Key takeaways from Tesla’s earnings report as shares gain
Tesla (NASDAQ:TSLA) rallied in after-hours trading on Wednesday after breaking a streak of missing EPS estimates with its last four quarterly reports and reiterating that it plans to make EVs affordable.
The electric vehicle giant reported revenue was up 7.8% year-over-year in Q3 to $25.18 billion. EPS came in at $0.72 vs. $0.60 consensus and $0.66 a year ago. The EPS tally was up notably from the $0.52 mark in Q2. GAAP net income for the quarter was $2.2 billion and non-GAAP net income was $2.5 billion.
Margins march higher
Operating margin was reported at 10.8% of sales to improve from last quarter’s mark of 6.3%, and top last year’s mark of 7.6%. Total GAAP gross margin was 19.8% vs. 17.9% a year ago and 18.0% in the prior quarter. Adjusted EBITDA was $4.67 billion vs. $3.76 billion a year ago. For the quarter, the EV juggernaut’s adjusted EBITDA margin rose to 18.5% of sales from 16.1% a year ago.
Deliveries
Tesla (TSLA) had already disclosed 462,890 deliveries for Q3. The electric vehicle maker said it produced 469,796 vehicles during the quarter. Tesla (TSLA) noted that 3% of the deliveries were subject to operating lease accounting. For reference, Tesla (TSLA) delivered 443,956 vehicles in Q2 of this year and 435,059 vehicles in Q3 of last year. Tesla’s (TSLA) all-time deliveries record was 484,507 vehicles in Q4 of 2023. Looking ahead, Tesla (TSLA) reiterated that plans for new vehicles, including more affordable models, remain on track for start of production in the first half of 2025.
More than just EVs
Tesla (TSLA) said energy storage deployments decreased sequentially in Q3 to a record 6.9 GWh, but were up 75% Y/Y. Overall, Tesla (TSLA) said energy services and other businesses are becoming increasingly profitable parts of the company. “As energy storage products continue to ramp, and our vehicle fleet continues to grow, we are expecting continued profit growth from these businesses over time,” noted TSLA. The company also said that it deployed and is training ahead of schedule on a 29k H100 cluster at Gigafactory Texas, where it expects to have 50k H100 capacity by the end of October.
Balance sheet
Tesla (TSLA) ended the quarter with a cash position of $33.6 billion. The sequential increase of $2.9 billion was a result of positive free cash flow of $2.7 billion. Operating cash flow was $6.3 billion during the quarter.
Tale of the tape
Shares of Tesla (TSLA) jumped 6.69% in after-hours trading to $213.57 after showing some weakness in the week ahead of the earnings report. The TSLA conference call is scheduled for 5:30 p.m. ET and could feature details on the highly anticipated mass-market electric vehicle. Sector peers to watch in after-hours trading include Lucid Motors (LCID), Rivian Automotive (RIVN), NIO (NIO), Li Auto (LI), XPeng (XPEV), ZEEKR Intelligent (ZK), Faraday Future (FFIE), General Motors (GM), and Ford (F).
Analyst reactions
Victor Dergunov, Investing Group Leader for The Financial Prophet: “Tesla delivered a split report, beating the bottom-line estimate by 12 cents (20%), demonstrating robust outperformance. On the downside, Tesla missed its consensus sales estimate by $490 million (1.8%). However, revenue still increased by around 8% YoY. The most significant takeaway is that Tesla’s profitability improved more than anticipated, which was a primary concern going into the report. Moreover, the substantial EPS outperformance implies that Tesla could continue improving profitability more than expected as we advance. The share price is reacting well in after hours, and Tesla remains a strong buy here while it is still cheap.”

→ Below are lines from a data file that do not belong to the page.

Computed values

| formula | symmetry | system | measured | theory | remark | result |
|---|---|---|---|---|---|---|
| perovskite-type Rh3LaB (111) | - | outermost layer a half layer of B, subsurface LaRh3 | - | r²SCAN | - | specific surface energy 1.86 J/m2 |
| orthorhombic potassium beryllium phosphate (KBePO4) | Pna21, no. 33 | Be-site Al | - | HSE06 | - | (+1/-1) transition level above the valence band 5.70 eV; (+1/-1) transition level below the conduction band 1.51 eV |
| CdGeAs1.792P0.208 | I-42d | random alloy | - | HSE06 | - | computed E_g 0.64 eV |
| (Al0.625Y0.375)2O3 | R-3c, no. 167 | randomly mixed alloy | undoped Al1.25Y0.75O3 (Ia-3d): band gap = 8.0 eV | HSE06 | The cell didn't keep the structure that is given, since its atoms moved up to 1.3 Å from their sites, so its values are those of a distorted form | computed E_g^SOC 5.78 eV |
| monoclinic Mg3Ag2Br8 | C2/m, no. 12 | - | - | r²SCAN+rVV10 | - | computed lowest direct bandgap 3.45 eV |
| w-aluminum nitride | - | Al-site Zr adjacent to interstitial H | - | PBE0 | - | binding energy (isolated defects minus complex) for Zr_Al⁺¹ + H_i⁺¹ ⇌ (Zr_Al–H_i)⁺² -0.33 eV; binding energy (isolated defects minus complex) for Zr_Al⁺¹ + H_i⁻¹ ⇌ (Zr_Al–H_i)⁰ 1.32 eV; binding energy (isolated defects minus complex) for Zr_Al⁰ + H_i⁻¹ ⇌ (Zr_Al–H_i)⁻¹ 0.79 eV |
| tetragonal Ta2CrO6 | P42/mnm, no. 136 | - | - | r²SCAN+U | - | first-neighbor distance r(Ta–O) 2.00 Å; first-neighbor distance r(Cr–O) 2.04 Å |
| orthorhombic Ga2Ca2O5 (010) | Ima2, no. 46 | outermost layer a half layer of O, subsurface O, from the bulk band edges | - | HSE06 | - | VBM depth below vacuum 7.39 eV |
| tetragonal hafnium silicate (HfSiO4) | I41/amd, no. 141 | O-site F adjacent to Hf-site La | - | r²SCAN | - | minimum computed energy of the pair at 4.04 Å relative to the pair at its shortest separation (total charge 0) 0.43 eV; minimum computed energy of the pair at 4.24 Å relative to the pair at its shortest separation (total charge 0) 0.34 eV; minimum computed energy of the pair at 4.35 Å relative to the pair at its shortest separation (total charge 0) 0.39 eV; minimum computed energy of the pair at 4.53 Å relative to the pair at its shortest separation (total charge 0) 0.16 eV; minimum computed energy of the pair at 4.89 Å relative to the pair at its shortest separation (total charge 0) 0.35 eV |
| NASICON-type rubidium zirconium phosphate | - | O-site C, Wyckoff site 36f, x = 0.05, y = 0.21, z = 0.2, optimal growth conditions for forming this defect | - | r²SCAN with HSE06 band edges | further charges may be stable | ΔE_f(q = -2) with the Fermi energy at the VBM 13.15 eV |
| trigonal ZnCdTe2 | P3m1, no. 156 | Zn-site Li | - | r²SCAN+rVV10 with HSE06 band edges | - | (0/-1) acceptor level above the valence band 0.08 eV; (0/-1) acceptor level below the conduction band 1.61 eV |
| trigonal barium dodecahydro-closo-dodecaborate (BaB12H12) | P31c, no. 159 | (10-10) slab, outermost layer H (out of BH2), subsurface a half layer of H, BH (out of BH2) and BH, from the bulk band edges | - | r²SCAN | - | electron affinity χ 1.66 eV |
| orthorhombic Ca3SrGe2 | Pmc21, no. 26 | Sr-site Li | - | DD-RSH-CAM | - | (0/-1) acceptor level above the valence band 0.01 eV; (0/-1) acceptor level below the conduction band 0.75 eV |
| monoclinic silver cyanate (AgOCN) | P21/m, no. 11 | (001) slab, outermost layer O, subsurface C and N | - | r²SCAN+rVV10 | - | specific surface energy 0.37 J/m2 |
| NaBa3TaO6 | R-3c | Na vacancy, in the growth that favours it most | - | r²SCAN with HSE06 band edges | further charges may be stable | energy of defect formation with the Fermi level at the gap centre -0.21 eV |
| hexagonal cadmium selenide | - | Se-site As | CdSe (P63mc): defect level above the valence band = 750 meV, or 0.75 eV (for As, acceptor) | HSE06 | - | (0/-1) acceptor level above the valence band 0.65 eV; (0/-1) acceptor level below the conduction band 0.93 eV |
| orthorhombic LaGaO3 | Pnma | Ga vacancy | - | r²SCAN with HSE06 band edges | further charges may be stable | unpaired-electron count n_unp at a net charge of +1 0.00; unpaired-electron count n_unp at a net charge of -2 1; unpaired-electron count n_unp at a net charge of -3 0.00 |
| tetragonal AlInCu2S4 | I-42m, no. 121 | In-site Sn | - | r²SCAN with HSE06 band edges | - | (+1/0) donor level above the valence band 1.07 eV; (+1/0) donor level below the conduction band 0.69 eV; (0/-1) acceptor level above the valence band 1.45 eV; (0/-1) acceptor level below the conduction band 0.31 eV |
| orthorhombic MnNbP (001) | Pnma, no. 62 | outermost layer Mn, subsurface P | - | r²SCAN | - | direction-averaged surface stress (tensile positive) 1.7 N/m |
| hexagonal GaLiGe (10-11) | P63mc, no. 186 | outermost layer a half layer of Li, subsurface Ga | - | r²SCAN | - | average surface energy 0.89 J/m2; mean tensile surface stress τ (in-plane average) 1.1 N/m |
| hexagonal RhScAs (10-10) | P-62m, no. 189 | outermost layer a half layer of Rh, subsurface As | - | r²SCAN | - | WF 3.91 eV |
| La3CBi | Pnma | (100) surface, ending in La over La and C | - | r²SCAN+rVV10 | - | direction-averaged surface stress (tensile positive) 0.7 N/m |
| AgAlTeSe | I212121 | N on Te's site, in the growth that favours it most | - | r²SCAN+rVV10 with HSE06 band edges | - | ΔE_f(q = 0) with the Fermi energy at the VBM 3.56 eV; ΔE_f(q = -1) with the Fermi energy at the VBM 3.65 eV |
| monoclinic La2O4 (11-1) | C2/m, no. 12 | outermost layer O, subsurface O and La, from the bulk band edges | - | r²SCAN | - | VBM depth below vacuum 5.32 eV |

Ahan Vashi, Investing Group Leader for The Quantamental Investor: “Bolstered by record Energy Generation & Storage margins and stronger-than-expected Regulatory Credits revenue, Tesla handily beat earnings expectations for Q3 2024 – EPS 72 cents vs. consensus of 58 cents. With TSLA stock jumping +7.5% after-hours, the earnings beat is clearly overshadowing Tesla’s revenue miss. While Tesla’s We, Robo” event was a disappointment due to the lack of real timelines on the cybercab, robovan, and optimus, Tesla’s Q3 2024 report looks solid – with top-line and operating margins in expansion mode once again. I continue to like the idea of buying Tesla in the $180-210 range.”